#### EXERCISE INSTRUCTIONS
According to the text on face-matching commercial APIs, which scheme obtains the highest confidence level in Table 2?
━━ EXTRACT TO READ
With the development of adversarial samples, some face-matching commercial APIs periodically update their face-matching algorithms so as to resist the attacks of adversarial attacks. It will be more relevant if the designed privacy protection scheme can resist face-matching commercial APIs. Therefore, adversarial experiments were conducted on domestic face-matching commercial APIs.
Table 2 shows the average confidence of the matching results between the faces generated by different schemes and the original face on three domestic commercially available APIs, where a smaller average confidence indicates a lower similarity of the faces, namely, a better privacy protection effect. It is important to note that the matching thresholds for each API are not consistent. As can be seen from Table 2, GAP obtains the highest confidence level and is the least effective in resisting face-matching APIs. That is because it generates partial perturbation in non-face regions as well, but the advanced face-matching APIs only keep face regions for recognition. PGD and FGSM also reduce the face matching confidence, but the effect is not significant. The identity matching confidence of the adversarial face generated by our scheme against the original face reaches the lowest level among all schemes, so the proposed scheme has better privacy protection than the benchmark schemes.
━━━━
━━ DATASET SECTION
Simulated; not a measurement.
{"formula": "C4H9B5La2O15", "space_group": "Cc", "property": "relaxed structure and formation energy", "method": {"name": "r²SCAN+rVV10", "program": "dft", "known_error": "On molecular and organic crystals with hydrogen in our tests, none with a Hubbard U, it put 14 formation energies 0.1 eV per atom below their measured enthalpies, and made volumes 5% too small, on average. Its competing phases and elements may have used any of our builds. Put on one zero, their energies agreed within 0.13 meV per atom in nine of ten, but about one magnetic run in fifty ended in another state."}, "notes": ["The hull is built from a list of measured and predicted phases of these elements, in the same method. Most of those were relaxed by a learned potential and then loosely by DFT, which in a few left the potential's cell as it was.", "The formation energy leaves out zero-point energy, which matters with so much hydrogen.", "An organic compound can lie far above the hull and still keep, since its bonds change only over high barriers.", "The groups are judged by their atoms' distances, and leave out bonds to metals.", "A label such as La1 counts that element's sites, in the structure's order.", "Our list of phases has no other structure of this formula, so none was compared.", "The gap in r²SCAN+rVV10 is typically 20 to 30% too narrow, by our tests."], "structure": {"cell": {"a": 10.65, "b": 19.96, "c": 6.47, "beta": 90.55}, "sites": [["La", "4a", 0.0101, 0.0686, 0.0017], ["La", "4a", 0.2372, 0.2667, 0.3321], ["H", "4a", 0.0862, 0.4212, 0.0931], ["H", "4a", 0.148, 0.5009, 0.0214], ["H", "4a", 0.2036, 0.4273, 0.9012], ["H", "4a", 0.2785, 0.051, 0.4773], ["H", "4a", 0.3127, 0.0629, 0.7031], ["H", "4a", 0.3915, 0.1493, 0.5212], ["H", "4a", 0.4648, 0.1692, 1.0671], ["H", "4a", 0.4724, 0.0901, 0.9344], ["H", "4a", 0.4629, 0.0932, 0.2074], ["B", "4a", -0.0004, 0.2584, 0.037], ["B", "4a", 0.0057, 0.1938, 0.6954], ["B", "4a", 0.0297, 0.0966, 0.4577], ["B", "4a", 0.1783, 0.2725, 0.8004], ["B", "4a", 0.4112, 0.2999, 0.8469], ["C", "4a", 0.17, 0.4482, 0.0471], ["C", "4a", 0.2741, 0.4419, 0.2029], ["C", "4a", 0.292, 0.1145, 0.0538], ["C", "4a", 0.4327, 0.1175, 0.0638], ["O", "4a", 0.0032, 0.2458, 0.2559], ["O", "4a", 0.0462, 0.1241, 0.6523], ["O", "4a", 0.0818, 0.0392, 0.3931], ["O", "4a", 0.1129, 0.238, 0.6511], ["O", "4a", 0.1282, 0.2849, 0.9892], ["O", "4a", 0.2419, 0.0684, 0.9475], ["O", "4a", 0.2238, 0.1557, 0.1513], ["O", "4a", 0.2722, 0.3957, 0.3379], ["O", "4a", 0.2912, 0.295, 0.7355], ["O", "4a", 0.3465, 0.068, 0.5637], ["O", "4a", 0.3649, 0.483, 0.1984], ["O", "4a", 0.3983, 0.2875, 0.0673], ["O", "4a", 0.4019, 0.1954, 0.4681], ["O", "4a", 0.4541, 0.3697, 0.817], ["O", "4a", 0.4741, 0.3033, 0.4142]], "relaxed_in": "r²SCAN+rVV10", "before_relaxation": {"source": "a calculated one from the Materials Project", "space_group": "Cc", "cell": {"a": 10.898, "b": 20.358, "c": 6.538, "beta": 90.27}, "sites": [["La", "4a", 0, 0.0678, 0], ["La", "4a", 0.2467, 0.2625, 0.3299], ["H", "4a", 0.0926, 0.4057, 0.0922], ["H", "4a", 0.117, 0.4924, 0.0939], ["H", "4a", 0.1949, 0.4429, 0.9128], ["H", "4a", 0.2797, 0.0577, 0.4808], ["H", "4a", 0.312, 0.0596, 0.7093], ["H", "4a", 0.4022, 0.1528, 0.5355], ["H", "4a", 0.4564, 0.1597, 0.9919], ["H", "4a", 0.4592, 0.0716, 0.9618], ["H", "4a", 0.4605, 0.109, 0.2108], ["B", "4a", 0.0087, 0.256, 0.0352], ["B", "4a", 0.0102, 0.1929, 0.6921], ["B", "4a", 0.0197, 0.0961, 0.4541], ["B", "4a", 0.1859, 0.267, 0.7979], ["B", "4a", 0.4156, 0.2979, 0.8454], ["C", "4a", 0.1607, 0.4444, 0.0704], ["C", "4a", 0.2675, 0.4378, 0.2147], ["C", "4a", 0.2868, 0.112, 0.0602], ["C", "4a", 0.4249, 0.1125, 0.0541], ["O", "4a", 0.0117, 0.2439, 0.2534], ["O", "4a", 0.0405, 0.1225, 0.6481], ["O", "4a", 0.0641, 0.0378, 0.3892], ["O", "4a", 0.1214, 0.2332, 0.6484], ["O", "4a", 0.1369, 0.2797, 0.9866], ["O", "4a", 0.2291, 0.0685, 0.957], ["O", "4a", 0.2287, 0.1543, 0.1672], ["O", "4a", 0.2722, 0.3904, 0.3439], ["O", "4a", 0.2983, 0.288, 0.7355], ["O", "4a", 0.347, 0.0693, 0.5736], ["O", "4a", 0.3534, 0.4806, 0.2096], ["O", "4a", 0.4059, 0.2853, 0.0661], ["O", "4a", 0.415, 0.196, 0.4685], ["O", "4a", 0.449, 0.3685, 0.8138], ["O", "4a", 0.4792, 0.3039, 0.4107]]}}, "values": {"formation_energy_eV_per_atom": -1.917, "energy_above_hull_meV_per_atom": 41, "cohesive_energy_eV_per_atom": 5.76, "band_gap_eV": 5.14, "gap_is_direct": false, "least_direct_gap_eV": 5.21, "density_g_per_cm3": 3.04, "volume_Å3_per_atom": 9.82, "magnetic_order": "none", "covalent_groups_of_non_metals_per_formula_unit": {"C2H3O2": 2, "H2O": 1}, "dimensions_of_bonding": 3, "is_polar": true, "nearest_neighbours_Å": {"H–O": 0.97, "H–C": 1.09, "C–O": 1.26, "B–O": 1.34, "La–O": 2.39}, "neighbours": {"La1": "10 O at 2.39 to 3.02 Å", "La2": "9 O at 2.42 to 2.73 Å", "H1, H2, H3, H7, H8 and H9": "1 C at 1.09 to 1.10 Å", "H4": "1 O at 0.97 Å, facing 1 O at 2.17 Å (O–H···O 153°)", "H5": "1 O at 0.98 Å, facing 1 O at 1.76 Å (O–H···O 170°)", "H6": "1 O at 0.99 Å, facing 1 O at 1.72 Å (O–H···O 166°)", "B1, B2 and B5": "4 O at 1.44 to 1.50 Å", "B3 and B4": "3 O at 1.34 to 1.38 Å", "C1 and C4": "3 H at 1.09 to 1.10 Å and 1 C at 1.50 Å", "C2 and C3": "2 O at 1.26 to 1.27 Å (120° apart) and 1 C at 1.50 Å", "O1, O2, O4, O5, O9, O12 and O14": "2 B at 1.35 to 1.50 Å (116 to 130° apart) and 1 La at 2.46 to 2.73 Å", "O3": "1 B at 1.34 Å and 2 La at 2.39 and 2.70 Å", "O6": "1 C at 1.26 Å and 1 La at 2.50 Å", "O7": "1 C at 1.27 Å and 2 La at 2.51 and 3.02 Å", "O8 and O11": "1 C at 1.27 Å and 2 La at 2.60 to 2.83 Å", "O10": "2 H at 0.97 and 0.98 Å (102° apart)", "O13": "1 H at 0.99 Å, 1 B at 1.46 Å and 1 La at 2.42 Å", "O15": "2 B at 1.46 and 1.49 Å (120° apart) and 2 La at 2.64 and 2.68 Å"}, "shortest_distances_of_other_pairs_Å": {"La–B": 3.01, "La–C": 3.15}, "lowest_mixture_of_other_formulas": [{"formula": "La2B6O10(OH)4·H2O", "space_group": "C2/c", "share_of_atoms": 0.621, "formation_energy_eV_per_atom": -2.43, "structure_is_by_analogy": true}, {"formula": "H2O", "space_group": "R-3", "share_of_atoms": 0.193, "formation_energy_eV_per_atom": -1.067, "structure_is_from": "the Materials Project"}, {"formula": "C", "share_of_atoms": 0.114}, {"formula": "LaBO3", "space_group": "Pnma", "share_of_atoms": 0.071, "formation_energy_eV_per_atom": -3.39, "structure_is_from": "the Materials Project"}], "energy_above_that_mixture_meV_per_atom": 41}, "measured": ["Measured at an unlisted temperature: a = 10.770 Å, b = 20.147 Å, c = 6.473 Å and β = 90.58° (Yang et al., Inorganic Chemistry, 2015; COD 4344002). The relaxed volume is 2.1% smaller. In the measured cell, the relaxed fractional coordinates put every atom but H within 0.19 Å of its measured place, and every H within 0.62 Å. A measured place of H is often rough, above all where it was found with X-rays, which hardly see H and put it too near the atom that it is bonded to.", "Measured: volume 10.03 Å³/atom (293 K, diffraction)."], "notes_on_the_results": {"notes": ["DFT reaches this structure both by itself and after a learned potential has taken the relaxation's first steps. No distortion of lower symmetry was looked for, except any that an order of spins or orbitals brings, so the crystal may be unstable against one.", "Through its 10 O, La1 shares edges with 3 La and 2 B, and corners with 1 La and 4 B. Through its 9 O, La2 shares edges with 1 La and 4 B, and corners with 1 La and 5 B. Through its 3 to 4 O, each B shares edges with 0 to 2 La, and corners with 1 to 4 La and 2 to 4 B (B–O–B 116 to 130°). That count leaves out C.", "The formation energy is relative to double hcp La, H₂ molecules, α-rhombohedral B, graphite and O₂ molecules.", "No moments survive from a start with parallel spins.", "The band gap is indirect, from Γ to a point near k = (0.07, 0.33, 0.43). The least direct gap lies at Γ. Here k is in the reciprocal axes of the conventional cell."]}, "run_times": {"relaxation_and_ground_state": ["The learned potential PET-MAD, first guess at the structure, which DFT may not use (70 atoms): 51 s on 4 vCPUs (AMD EPYC).", "r²SCAN+rVV10 single point, 2 runs (70 atoms, 16 k-points, spin-polarised): 16 to 25 s each on 16 vCPUs.", "r²SCAN+rVV10 relaxation, 3 runs (70 atoms): from 42 s (9 k-points, 15 steps) to 87 s (16 k-points, 11 steps) on 16 vCPUs (Intel Xeon), summing to 3.2 min.", "r²SCAN+rVV10 single point with band energies, 2 runs (70 atoms, 16 k-points): 29 s (bands at 35 k-points) and 59 s (bands at 61 k-points) on 16 vCPUs.", "Together these used 90 vCPU-minutes."]}}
━━━━
#### RESULT OF THIS EXERCISE
GAP